However, Swartz’s lawyer Advocate Mzwamadoda Mnyani said his client was ready for trial. Mnyani said, “My client vehemently opposes any postponement of the case. The matter is old and dates back many years; as a result he seeks for a separation of trial. He will be severely prejudiced if the case is further postponed.”
“He holds an MBA and is not employed. Each time he goes for job interviews he is asked whether he has any outstanding court case.”
Mnyani also said the defence relies on witnesses and that memories fade. He said the witnesses may disappear as it is taking so long.
Public prosecutor Gerrit Van der Merwe said the state was ready to proceed to trial and it was opposed to a separation of the trial.
Van der Merwe said, “If the case is separated that means the state will have to fly in all witnesses and accommodate them for two cases.”
He blamed Mohiudeen for the delay. “Accused number one has a legal background and is not unfamiliar with court procedures. He brought in a new counsel well aware that the trial would commence within a week’s time.”
The Port Elizabeth Specialised Commercial Crime Court Centre has set 4 April as the day to determine the trial date.
On Tuesday, Magistrate Nolitha Bara told the court, “It does not appear to me that accused number one [Mohiudeen] is playing delaying tactics.

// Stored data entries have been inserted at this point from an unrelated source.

Relaxed point defects in Sr3SiO (Pnma)

Each is one defect in a periodic cell, named by the atoms that it adds and removes. Nearby atoms may have rearranged, and its site needn't be the most stable one. Unless it was free, the lattice is the bulk crystal's, which may come from another functional.

One Sr vacancy (O12Si12Sr35), relaxed in r2SCAN+rVV10:
59
Lattice="-7.0991 0 7.1025 -7.0991 10.0459 0 -7.0991 -10.0459 -7.1025" pbc="T T T"
Sr -12.214 -0.257 -5.665
Sr -12.207 -4.754 -5.61
Sr -8.5 -5.114 -5.176
Sr -15.616 0.094 -5.142
Si -6.243 -7.494 -4.51
Sr -10.857 -7.529 -3.963
Sr -10.368 2.5 -3.915
Si -14.059 -2.425 -3.69
O -10.734 -5.051 -3.563
Si -6.943 -2.63 -3.585
O -10.556 -0.043 -3.628
Sr -10.743 -2.545 -3.322
Si -7.85 -7.561 -2.918
Sr -12.698 0.299 -2.164
Sr -5.564 -5.335 -2.147
Sr -12.764 -5.334 -2.005
Sr -5.492 0.277 -2.028
Sr -9.136 -5.052 -1.577
Sr -9.113 0.142 -1.572
Sr -9.116 4.796 -1.567
Sr -16.324 0.127 -1.499
Sr -14.293 -2.492 -0.468
Sr -7.022 -2.506 -0.401
Sr -7.272 7.524 -0.36
O -14.18 -4.836 -0.101
O -7.09 -0.019 -0.058
Si -10.796 2.483 -0.138
O -7.121 5.006 -0.051
O -7.084 -5.004 -0.044
Si -17.609 -2.531 -0.033
Si -10.464 -2.502 -0.025
O -14.214 -0.002 -0.023
Si -3.821 2.524 -0.034
Si -10.549 7.53 -0.012
Sr -7.1 2.502 0.239
Sr -14.102 2.509 0.283
Sr -12.208 -4.689 1.47
Sr -12.182 -0.264 1.468
Sr -5.089 -0.272 1.514
Sr -12.175 5.261 1.49
Sr -8.571 -4.649 1.984
Sr -15.66 -0.418 2.006
Sr -8.628 -0.276 1.976
Sr -8.613 5.27 1.989
Sr -10.595 2.513 3.096
Si -7.225 2.508 3.43
O -10.552 -4.991 3.49
O -10.628 0.023 3.51
Si -14.264 2.509 3.483
O -10.605 5.005 3.51
Si -14.004 7.545 3.49
O -3.61 0.033 3.56
Sr -10.615 7.545 3.798
Sr -10.659 -2.479 3.917
Sr -5.685 0.209 5.059
Sr -12.601 4.833 5.076
Sr -9.03 0.461 5.602
Sr -9.053 4.607 5.592
O -14.207 9.887 7.022

One Sr vacancy (O12Si12Sr35, charge +2), relaxed in r2SCAN+rVV10:
59
Lattice="-7.0991 0 7.1025 -7.0991 10.0459 0 -7.0991 -10.0459 -7.1025" pbc="T T T"
Sr -12.262 -0.258 -5.606
Sr -12.193 -4.733 -5.493
Sr -8.722 -4.496 -5.214
Sr -15.708 -0.333 -5.072
Sr -10.644 2.576 -4.08
Sr -10.461 -7.534 -3.883
Si -14.05 -2.58 -3.656
Si -6.913 -2.578 -3.551
O -17.694 -0.004 -3.56
O -10.591 -4.99 -3.52
O -10.647 5.005 -3.547
O -11.034 0.154 -3.388
Si -13.992 2.183 -3.431
Sr -10.917 -2.441 -2.974
Si -12.554 0.412 -2.448
Sr -5.647 0.218 -2.073
Sr -12.617 -5.399 -1.984
Sr -5.524 -5.186 -2.002
Sr -8.983 4.815 -1.64
Sr -9.075 -5.199 -1.535
Sr -16.091 0.181 -1.511
Sr -9.364 0.401 -1.331
Sr -14.007 -2.327 -0.521
Sr -7.172 -2.472 -0.38
Sr -7.102 7.528 -0.379
Si -10.78 -7.528 -0.122
O -14.172 -4.965 -0.011
Si -17.638 -2.491 0.026
O -7.164 0.026 0.007
Si -3.598 2.525 -0.002
O -14.142 4.967 -0.02
O -7.078 5.005 0.007
Si -10.521 7.452 0.014
Si -10.389 -2.547 0.156
Sr -14.167 2.396 0.247
O -14.412 -0.029 0.301
Sr -14.227 -7.515 0.351
Sr -6.866 2.506 0.396
Sr -12.217 -0.278 1.434
Sr -12.227 -4.691 1.537
Sr -5.046 -0.273 1.534
Sr -12.293 5.37 1.651
Sr -15.751 5.245 1.961
Sr -8.671 5.311 1.958
Sr -15.804 -0.355 2.129
Sr -8.562 -0.346 2.097
Sr -10.528 2.503 3.323
O -10.669 0.012 3.523
Si -14.43 2.51 3.622
Si -7.257 2.497 3.562
O -10.638 5.018 3.55
Si -14.041 7.464 3.569
Sr -10.709 -2.495 3.867
Sr -10.728 7.543 3.956
Sr -5.496 0.296 5.101
Sr -12.579 4.73 5.163
Sr -9.031 4.881 5.541
Sr -9.117 0.204 5.591
O -7.108 0.005 7.092

One Sr vacancy (O12Si12Sr35, charge +1, atomic moments summing to 0.4 μB), loosely relaxed in r2SCAN+rVV10:
59
Lattice="-7.0991 0 7.1025 -7.0991 10.0459 0 -7.0991 -10.0459 -7.1025" pbc="T T T"
O -14.171 -0.008 -7.019
Sr -12.248 -4.79 -5.434
Sr -8.716 -4.695 -5.213
Sr -12.512 -0.13 -4.957
Sr -10.383 2.481 -4.13
Sr -10.609 -7.579 -3.873
Si -7.187 -7.391 -3.655
Si -14.203 -2.637 -3.652
O -10.468 -0.102 -3.652
Si -6.88 -2.655 -3.61
O -10.643 -5.022 -3.537
O -17.668 -0.03 -3.539
Sr -10.862 -2.481 -3.076
Si -12.764 1.736 -2.178
Sr -12.592 -5.395 -1.968
Sr -5.605 0.182 -1.965
Sr -5.415 -5.172 -1.898
Sr -15.682 0.223 -1.8
Sr -9.004 -5.235 -1.653
Sr -19.384 0.159 -1.653
Sr -8.858 4.918 -1.744
Sr -9.683 0.441 -1.501
Sr -13.982 -2.436 -0.505
Sr -7.233 -2.447 -0.477
Si -10.688 -7.496 -0.158
Sr -6.961 7.538 -0.198
O -14.159 -5.014 -0.041
Si -17.725 -2.596 0.01
O -7.128 -0.006 0.048
Si -3.561 2.421 -0.045
O -14.179 5.024 0.009
O -7.071 4.983 0.018
Si -10.585 7.409 0.01
Si -10.497 -2.496 0.109
Sr -14.228 -7.567 0.227
O -14.332 -0.071 0.212
Sr -6.867 2.465 0.308
Sr -14.378 2.43 0.458
Sr -12.262 -4.83 1.602
Sr -12.347 -0.282 1.575
Sr -5.252 -0.338 1.736
Sr -12.392 5.39 1.747
Sr -8.894 9.677 1.754
Sr -8.731 -4.661 1.873
Sr -15.901 -0.651 1.89
Sr -8.726 5.208 1.904
Sr -8.673 -0.343 1.981
O -10.672 -0.016 3.543
Sr -10.606 2.478 3.452
O -17.687 4.99 3.526
Si -7.196 2.406 3.553
Si -14.247 2.579 3.642
O -10.638 4.99 3.554
Si -14.113 7.505 3.649
Sr -10.744 -2.512 3.869
Sr -10.563 7.523 3.949
Sr -12.491 4.825 5.249
Sr -8.911 0.115 5.413
Sr -8.987 4.862 5.498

He has new counsel who should study his documents. The court has to act in the interest of justice. If the court refuses the request it means he will proceed on his own after as his lawyers indicated they will withdraw from the case. He will have to get new lawyers and this will take us back again.”
On the application by Swartz’s legal team to have the trial separated, Bara said, “I am not going to entertain it now after I rejected the application before. I stand by my decision that there will not be a separation of trial.”
“The matter will proceed with trial even if accused number one terminates his current attorneys … This court will not entertain any application for postponement if he is not ready.”
Swartz told GroundUp, “It has taken the State seven years to investigate this case and it has been three years since my first appearance. I have always been ready to clear my name and have been denied that opportunity.”